We fought for lists of candidates that reflected the diversity of the struggle against New Labour from the left. That argued that they should be mixed in terms of ethnicity, gender and religious origins. So in the local elections in Birmingham in 2006, Respect stood five candidates—two Muslim women, a Muslim man, a black woman and a female member of the SWP. In the working class immigrant areas of Tower Hamlets and Newham in east London SWP members argued for a mixture of Muslim and non-Muslim candidates. Respect won 26 percent of the vote and three council seats in Newham, 23 percent of the vote and 12 seats in Tower Hamlets and one seat, for well-known Muslim anti-war activist Salma Yaqoob, in Birmingham

Defending Respect as a project for the left

But the very success of Respect led to political arguments—and SWP members had to try to find ways of dealing with them. The biggest was that opportunist electoral politics began to intrude into Respect in the areas where it was the most successful electorally.

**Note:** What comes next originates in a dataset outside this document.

Computed values

With PBE0@PBE, we obtain for a (110)-oriented chalcopyrite GaAgS2 surface [I-42d] (d_slab = 10.0 Å) a computed Eg (direct) of 3.592 eV. In experiments on bulk GaAgS2 (I-42d), the band gap is 2.56 eV.
With DFT (LDA), we obtain for a nanosheet of GeSb2Se2Te2 [R3m] (number of layers: 1) a computed Eg (direct) of 0.345 eV.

At the time of the 2005 general election Galloway began promoting within his own campaign in Tower Hamlets individuals and forces very distant from the left, including a millionaire restaurant owner and a millionaire property developer. The SWP and others on the left struggled against such non-left interlopers, and by and large defeated them. Two years later, our willingness to struggle in this way was used by Galloway to denounce the SWP.

There is a model of politics increasingly used by the Labour Party in ethnically and religiously mixed inner-city areas—promising favours to people who pose as “community leaders” of particular ethnic or religious groupings if they agree to use their influence to deliver votes.

This is what is known in US cities as Tammany Hall politics, or “vote bloc” or “communal” politics in the Indian subcontinent. It is something the left has always tried to resist. But it was this that began to appear in Respect in Tower Hamlets. So, before the 2006 council elections, two of Galloway’s present allies, Azmal Hussain and Abjol Miah argued strongly that all the candidates in some wards should be male and Bengali. Two of the Respect councillors selected under this pressure soon broke with Respect, one joining the Labour Party, because they felt their personal ambitions were not being satisfied.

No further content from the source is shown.